Shade was the first youth fair queen in 1960. Frankenberry held the honor in 1965. Both have chaired the contest for 32 years.

The theme this year was "chill out," Frankenberry said. The contestants represent Berkeley County's youth, she said.

"Like no two snowflakes are alike, each one (contestant) is different. They come in all sizes and shapes," Frankenberry said.

Contestants are judged on poise, appearance, how they articulate and how they respond to questions from the judges, she said.

Nearly 300 people watched the ceremony in the fairgrounds' main arena, she said.

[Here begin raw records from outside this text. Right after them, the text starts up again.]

Surrogate-model predictions for possibly hypothetical materials (not simulated directly)

Within ML-r2SCAN, quasi-harmonic to first order, SrY3Si2Pd12 [R-3m] is found to have a mean linear thermal expansion at 300 K by r2SCAN of 12.5 10⁻⁶/K.

Within ML-r2SCAN, quasi-harmonic to first order, Ba6CuNiSn6 [C2/m] is found to have a mean linear thermal expansion at 300 K by r2SCAN of 16.5 10⁻⁶/K.

Au(AsO2)(AsO3)4 [P2_1/c, #14] was studied in ML-r2SCANh, where its static dielectric constant equals 9.0.

bilayer TaCoTe3 was studied in ML-r2SCAN+rVV10 (remark: this method failed a lab check), where its work of separation equals 0.339 J/m².

The (001) surface of CuNiPd3Se4 [Pm] was studied in ML-r2SCAN, where its work function equals 5.23 eV.

the (10-11) Mg2Ni3Ge surface [R-3m, #166] was studied in ML-r2SCAN, where its surface energy equals 1.70 J/m2.

Within ML-r2SCAN, amorphous Si30.2La7.1O45.7N16.9 (remark: a learned potential made the glass) is found to have a formation energy of -2.50 eV/atom.

Within ML-r2SCAN+rVV10, cubic NdZn(100) on top of rhombohedral Al2O3(0001), lattice match 2 (remark: this method failed a lab check) is found to have a work of separation of 2.02 J/m².

a stack of two ZrBr3 monolayers was studied in ML-r2SCAN+rVV10 (remark: this method failed a lab check), where its work of separation equals 0.207 J/m².

Within ML-r2SCAN, Mn2Nb3C [P-1] is found to have a predicted band gap of 0.00 eV.

Within ML-r2SCAN+rVV10, single-layer PbI2 contacted by Pb(100) is found to have a unrelaxed work of separation of 0.22 J/m².

Within ML-r2SCAN+rVV10, amorphous silicon tungsten magnesium oxide (Si0.52W0.32Mg0.16O2.16) (remark: a learned potential made the glass) is found to have a density of 3.78 g/cm³.

Within ML-r2SCAN with hybrid band edges, the Si/a-Ti0.5Al0.5O1.27N0.32 interface (remark: a learned potential made the glass; this method failed a lab check) is found to have an electron barrier of 0.23 eV.

Within ML-r2SCAN+rVV10, CrNOF4 [Pc, #7] is found to have a shear modulus of 16.5 GPa.

Within ML-r2SCAN, TiAl4GaIr6 [Pmna] is found to have a formation energy of -0.90 eV/atom.

SrZn2F6 [P-31m, #162] was studied in ML-r2SCAN, where its electron effective mass equals 0.54 m_e.

Hf5AlPb2 [Pmm2, #25] was studied in ML-r2SCAN, where its shear modulus equals 56 GPa.

cubic NdSb(100) on top of SnSe(010) (Cmcm) was studied in ML-r2SCAN+rVV10 (remark: this method failed a lab check), where its work of separation equals 0.57 J/m².

Within ML-r2SCAN+rVV10, AgCSO3F3 [R-3] is found to have a hole mass of 4.3 m_e.

Within ML-r2SCAN+rVV10, Ca2CdP [Imm2, #44] is found to have a formation energy of -0.85 eV/atom.

Within ML-r2SCAN, Al2Si2O7 [C2/c, #15] is found to have an electronic permittivity by r2SCAN of 2.73.

amorphous S-Sb-Se-Ge (34 at.% Sb, 22 at.% Se and 8 at.% Ge, balance S) was studied in ML-r2SCAN (remark: a learned potential made the glass), where its static dielectric constant equals 18.3.

Within ML-r2SCAN, Sc6NiHf2 [P-62m] is found to have a plasma frequency of 2.26 eV.

Within ML-r2SCAN, the (01-12) Ti6GeBi2O17 surface [R-3, #148] (from the bulk band edges) is found to have an ionization potential of 6.58 eV.

Sr5ZnGa4 [P4/mmm, #123] was studied in ML-r2SCAN, where its predicted band gap equals 0.00 eV.

cubic TiC(100) on top of cubic Cu(110), lattice match 2 was studied in ML-r2SCAN+rVV10 (remark: this method failed a lab check), where its work of separation equals 2.46 J/m².

Sr in Ir at 850 K was studied in ML-r2SCAN, where its free energy of segregation to grain boundaries equals -2.26 eV.

Within ML-r2SCAN, the (102) MgTi5N6 surface [C2/m, #12] is found to have a work function of 2.67 eV.

Ba3CaSnO6 [R-3c] (at 300 K) was studied in ML-r2SCAN, where its isotopically pure lattice thermal conductivity equals 4.7 W/(m K).

Within ML-r2SCAN, Mg3Ga2Se6 [C2] is found to have a static dielectric constant of 8.1.

Within ML-r2SCAN+rVV10 with HSE06 band edges, orthorhombic PbZrO3(100) deposited on cubic KNiF3(110) is found to have a valence offset (film less substrate) of 2.80 eV.

the (111) PdPt6Sn surface [P4/mmm, #123] was studied in ML-PBEsol, where its surface energy equals 1.79 J/m2.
tetragonal rubidium tantalum tungsten oxide (RbTaWO6) (space group P4_122, No. 91), neutral oxygen-site vacancy (V(O)), in the oxygen-rich limit / ML-HSE06 / energy of formation: 5.00 eV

Every exhibit -- cattle, hogs, sheep, swine, rabbits, chicken, cooking, sewing and more -- are the work of those ages 9 to 21, Frankenberry said.

"This is what makes this fair unique and so special," she said.

Unlike other county fairs across the country, adults cannot enter exhibits.

Sunday afternoon was a beehive of activity as the youngsters brought in exhibits to be judged. Animals were being washed and groomed in hopes of impressing judges.

Over in the hog barn, Mclovin was not loving the bath he was getting from his owner, Taylor Riner, 14. The 6-month-old market hog, who weighed in at 263 pounds, was squealing in protest at the scrubbing he had to endure to look his best for this morning's judging and auction.

"No," said Riner when asked if she would miss Mclovin' after the auction. "This is my fourth year. I'm used to it."

It was different in the goat pens, where Sarah Cole, 14, was grooming Elvis, her 8-month-old Boer goat.

Goats of that breed are easily recognizable by their white bodies and red heads. Elvis is different. He's red all over.

He's Sarah's first goat and he'll be missed, she said.




Coming up at the fair



  • Monday's Youth Fair activities include rabbit and swine judging beginning at 8 a.m. Indoor exhibits open at 1 p.m. and the small pet show starts at 1:30 p.m.

  • Local talent will perform from 4:30 to 6:30 p.m. The commercial exhibit opens at 5 p.m., and the carnival opens at 6 p.m.

  • At 7 p.m., the truck/tractor pull and 4-H style show get under way.

  • On Tuesday, the goat and poultry judging start at 8 a.m.

    The ice cream-eating contest begins at 5 p.m. At 7 p.m., more truck/tractor pulling begins, as does livestock jeopardy.